An end to Landbanking? Councils demand the power to tax housebuilders who sit on land and block housebuilding
The Local Government Association said councils should have the power to charge big companies that sit on sites with planning approval for new homes.
The Local Government Association says Councils should be given the power to tax developers for each home yet to be completed to unlock around 475,000 units which are yet to be started. The proposal is that full council tax should apply to housebuilders sitting on development sites where new homes have been given the green light from the date planning permission expires. That would mean Britain’s large housebuilders would need to complete their sites or pay council tax on every unfinished new home within three years after gaining planning permission.
The tax would act as a punishment to developers who landbank, preventing homes from being built despite being given the go-ahead by councils. The LGA discovered almost half a million homes have been granted permission but have yet to be started.
Councillor Peter Box, the LGA Housing spokesman, said: “While private developers have a key role in soling our chronic housing shortage, they cannot build the 230,000 needed each year on their own. To tackle the new homes backlog and to get Britain building again, councils must have the power to invest in building new homes and to force developers to build homes more quickly.”
Planning permission expires after three years and the LGA has called on Ministers to allow councils to start charging council tax on proposed properties as soon as it runs out.
It could also mean that the large housebuilders are forced to sell on all or part of their landbank to save the tax.

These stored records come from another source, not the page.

Calculated properties

* TbWB$_4$ (Pbam), 600 K: r²SCAN phonon thermal conductivity (κ$_{ph}$) 15 W/(m K), isotopically pure κ$_{ph}$ 16 W/(m K), κ$_{lat}$ (grain size 100 nm) 8.3 W/(m K), lattice component of thermal diffusivity 4.5 mm²/s, isochoric heat capacity Cv 3.44 MJ/(m³ K), heat-capacity-weighted phonon–phonon linewidth in per cent of frequency 0.95
* InSe$_3$ (P1): HSE06 + spin-orbit coupling 900 K intrinsic carrier concentration 3.2e+16 cm^-3
* BaPt(PO$_4$)$_2$ (C2/m), holes: HSE06 + spin-orbit coupling thermoelectric power at room temperature and a carrier density of 1e+18 cm⁻³ 679 μV K⁻¹, thermoelectric power at room temperature and a carrier density of 1e+19 cm⁻³ 480 μV K⁻¹, thermoelectric power at room temperature and a carrier density of 1e+20 cm⁻³ 282 μV K⁻¹, thermoelectric power at room temperature and a carrier density of 1e+21 cm⁻³ 92 μV K⁻¹
* SrLaCuTe$_2$S (Cmcm), holes: HSE06 + spin-orbit coupling peak τ-scaled power factor σS²/τ at room temperature under the constraint abs(S) ≥ 100 μV K⁻¹ 4.0 ×10¹⁰ W/(m K² s)
* EuSn (Cmcm): r²SCAN europium phonon band centre 77 cm-1, tin phonon band centre 101 cm-1
* YAuGeS$_3$ (Pnma): r²SCAN formation energy -1.04 eV atom⁻¹
* pyrite-type PtP$_2$: r2SCAN + spin-orbit coupling undoped thermopower S at 600 K with relaxation time inversely proportional to the DOS 318 μV K⁻¹, undoped thermopower S at 900 K with relaxation time inversely proportional to the DOS 469 μV K⁻¹
* AgFeV$_2$O$_7$ (P$\bar{1}$), 300 K: r2SCAN+U phononic part of the thermal conductivity for heat flow along the crystallographic a axis 1.7 W/(m K), κ$_L$,b 1.7 W/(m K), c-axis phonon thermal conductivity k$_{ph}$ 1.6 W/(m K)
* spinel Tm$_2$CdS$_4$: r²SCAN mean Tm on-site force constant 146 N/m, mean Cd on-site force constant 82 N/m, mean S on-site force constant 116 N/m
* Mg$_2$ZnCrN$_4$ (I$\bar{4}$2m): HSE06 high-frequency dielectric constant 5.87, refraction index 2.42, refractive index anisotropy (Δn) 0.258, below-gap reflectance 0.173, electronic polarizability 13.8 Å³ per formula unit
* CsHg$_2$Br$_5$ (P2$_1$/m): r2SCAN+rVV10 rms vibrational amplitude of cesium along a single axis at T = 0 K 0.056 Å, rms vibrational amplitude of mercury along a single axis at T = 0 K 0.051 Å, rms vibrational amplitude of bromine along a single axis at T = 0 K 0.058 Å
* KTaB$_2$O$_6$ (Pmn2$_1$): r²SCAN (remark: has imaginary modes) static dielectric constant ε$_0$ 11.6
* Ca3Sn2O7 (Cmcm), holes: r2SCAN + spin-orbit coupling thermoelectric power at room temperature and a carrier density of 1e+18 cm⁻³ 651 μV K⁻¹, thermoelectric power at room temperature and a carrier density of 1e+19 cm⁻³ 453 μV K⁻¹, thermoelectric power at room temperature and a carrier density of 1e+20 cm⁻³ 259 μV K⁻¹, thermoelectric power at room temperature and a carrier density of 1e+21 cm⁻³ 96 μV K⁻¹
* La$_3$AuSnS$_7$ (P6$_3$): r²SCAN (remark: signs depend on the cell's orientation) r33 (ionic) 1.07 pm/V, r51 (ionic) 0.05 pm/V, r41 (ionic) -0.21 pm/V, r13 (ionic) -0.74 pm/V
* LaPN$_2$ (C2/c): HSE06 high-frequency dielectric constant 5.33, refraction index 2.31, refractive index anisotropy (Δn) 0.446, below-gap reflectance 0.156, electronic polarizability 9.88 Å³ per formula unit
* Pb$_2$O$_3$ (P2$_1$/c), 300 K: r²SCAN frequency below which phonons contribute 50% of κ$_L$ in 100 nm grains 43 cm-1, frequency below which phonons contribute 90% of κ$_L$ in 100 nm grains 286 cm-1
* Ta$_2$Mo$_2$O$_{11}$ (R$\bar{3}$m), holes: r2SCAN + spin-orbit coupling highest power factor normalised by the relaxation time at room temperature 29 ×10¹⁰ W/(m K² s), highest power factor normalised by the relaxation time at 600 K 35 ×10¹⁰ W/(m K² s), highest power factor normalised by the relaxation time at 900 K 35 ×10¹⁰ W/(m K² s)
* Ag$_2$HgSnSe$_3$S (Cm): r2SCAN+rVV10 atomic volume 26.6 A^3/atom
* CdIn2SiAs4 (I-42m): r2SCAN+rVV10 (remark: without LO-TO splitting) highest Γ-point phonon frequency 377 cm-1
* InSiTe$_3$ (C2/m): HSE06 high-frequency dielectric constant 9.66, refraction index 3.11, refractive index anisotropy (Δn) 0.704, below-gap reflectance 0.263, electronic polarizability 28.1 Å³ per formula unit
* Pt$_2$AuS$_4$ (P2/m): r²SCAN rms vibrational amplitude of platinum along a single axis at T = 0 K 0.028 Å, rms vibrational amplitude of gold along a single axis at T = 0 K 0.043 Å, rms vibrational amplitude of sulfur along a single axis at T = 0 K 0.045 Å
* Pb$_5$S$_2$I$_6$ (C2/m): r2SCAN and r2SCAN+rVV10 maximum polar-mode LO frequency ω$_{LO}$ 287 cm-1
* PbTa$_4$O$_{11}$ (R32): r²SCAN rms vibrational amplitude of lead along a single axis at T = 298 K 0.104 Å, rms vibrational amplitude of tantalum along a single axis at T = 298 K 0.067 Å, rms vibrational amplitude of oxygen along a single axis at T = 298 K 0.084 Å
* 18H-SiC: r²SCAN maximum longitudinal piezoelectric modulus e 0.09 C/m2, maximum longitudinal piezoelectric strain coefficient 0.2 pC/N, largest shear piezoelectric modulus d 0.2 pC/N, hydrostatic charge coefficient d$_h$ (absolute value) 0.1 pC/N, maximum g$_{33}$ over all directions 1.9 mV m/N, highest thickness coupling coefficient k_t² 0.0 %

This could mean smaller housebuilders are able to buy land ‘ready to go’ which could enable the industry to make a stab at David Cameron’s oft-quoted target of building a million new homes by 2020.
A spokesman for the Department for Communities and Local Government (DCLG) said:
“The government is determined to see more homes built; we do not want to increase costs and bureaucracy that slow the rate of housing delivery or planning permissions being brought forward. We do want to see improvements in build out rates and we have seen the number of new homes increase by 25 per cent in the last year alone and are working with the sector to achieve even faster build out. ”
“Increased costs” The large plc housebuilders are making every increasing profits year on year. If this policy forces them to either build on, or release land for others to build on it can only be a good thing. It certainly will not “slow the rate of housing delivery” quite the opposite! Why is it, when anyone comes up with any proposal that will help the housing crisis in Britain, the government statement always has the appearance of defending and protecting ‘big housebuilding’?
Whilst the number of new homes may well have increased by 25% in the last year to 170,690 (according to the DCLG) this is still 24% short of the 2007/8 peak of 223,530. In fact the latest published figures released by the DCLG show just 135,050 new homes completed in the 12 months to 30 September 2015. This is 24% down on the total of 177,650 to the 2007 year end. In the financial year 2014/15 just 124,490 new homes were built. Whichever figure you choose for whichever period, the target of 200,000 new homes each year to 2020 is not being met.